15th Annual Catskills Irish Arts Week
Celebrating its 15th year in 2009, the Catskills Irish Arts Week will take place July 12-18 in the Irish Catskill Mountains centered in the historic Irish American resort town of East Durham in upstate New York.
The CIAW is an exciting blend of over sixty classes in traditional Irish music and dance taught by a very distinguished faculty recruited from Ireland, the U.S. and Canada, making it the largest summer school in North America devoted to the Irish Traditional Arts. In addition to the morning and afternoon classes offered Monday to Friday, there are daily topical lectures on Irish music and dance, nightly outdoor concerts in the Quill Centre Pavilion, Roadhouse ceilithe (Irish dances) and sessions galore that take place all week in and around the hamlet of East Durham in the heart of the Irish Catskills. The multifaceted CIAW cannot be contained on one campus but is centered in a real Irish Village that springs to life every second week in July when thousands of passionate followers of the fireside music of Ireland flock to the Catskills and experience the community atmosphere that allowed the music and Irish heritage to flourish down through the centuries. The week concludes with the Andy McGann Festival of Traditional Irish Music and Dance Festival on Saturday, July 18, featuring the entire staff of the CIAW for one last blast on the M.J. Quill Irish Cultural and Sports Centre Festival Grounds in East Durham. Like Chief Francis O’Neill and Michael Coleman whose contributions to the evolution of Irish music from American shores, the CIAW preserves traditional Irish culture through its annual dedication to its music and dance for future generations. History is not just a thing of the past at the premier Irish traditional summer school in the United States. Make 2009 the year you experience the craic in East Durham during the Catskills Irish Arts Week!
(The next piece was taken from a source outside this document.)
First-principles data

Calculations on the As$_{16}$S$_{17}$ (103) surface [P1] with r2SCAN+rVV10 yield a surface energy per unit area of 0.16 J/m².

Calculations on MoMnSr$_2$O$_6$ [I4/mmm] with DFT (r2SCAN) yield a maximum atomic magnetic moment μ$_{max}$ of 3.18 μ_B, a net magnetization of 0.31 T and an energetic preference for ferromagnetism over the lowest-lying alternative ordering of 59 meV per magnetic atom. Experimentally, MoMnSr2O6 (P21/c) has an ordered moment of 4.17 μB (for Mn, 1.8 K, neutron powder diffraction).

With r2SCAN+rVV10, we obtain for Al$_2$Mg$_3$Se$_6$ [R$\bar{3}$m] a net spin moment of 0.00 μB/atom.

With MPB, on r2SCAN with the gap of HSE06, we obtain for Cu2ZnIn2S5 [C2221] a smallest centre-to-centre separation of a waveguide pair at λ = 1310 nm of 1245 nm.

The Catskills Irish Arts Week offers over 60 classes with dedicated and skillful teachers in Irish music from either side of the ocean covering all the instruments commonly played in the scene today and also set dancing and contemporary step and sean nos solo dancing. In addition we have a large children’s program (ages 5-12) sampling the traditional arts and some Celtic Art classes to enhance the week’s experience for those not enrolled in the primary classes of music and dance. The classes run from 10 to 11:30 am and again from 1:30 to 3 pm (except for morning set dance class which runs from 10 am to 12:30 pm) from Monday to Friday in a variety of settings conducive to the class including the local school district and area resorts and roadhouses. When the classes finish for the day, the hard work is rewarded with a full slate of activities around the music and dance including daily topical lectures from 4 pm to 5:30 pm that close out the afternoon. Each evening the teaching staff is featured in a series of concerts held outdoors in a Pavilion located on the M. J. Quill Irish Cultural and Sports Centre Festival Grounds or a nightly Ceili in either the Shamrock or Weldon House along the main drag, Route 145, in East Durham. Multiple sessions fuel the late night fun in historic roadhouses in the area anchored by the teaching staff and include the increasingly popular “Listening Room” Sessions and Singing Sessions creating many legendary nights and historic groupings and vital for keeping the tradition alive and building community during the week.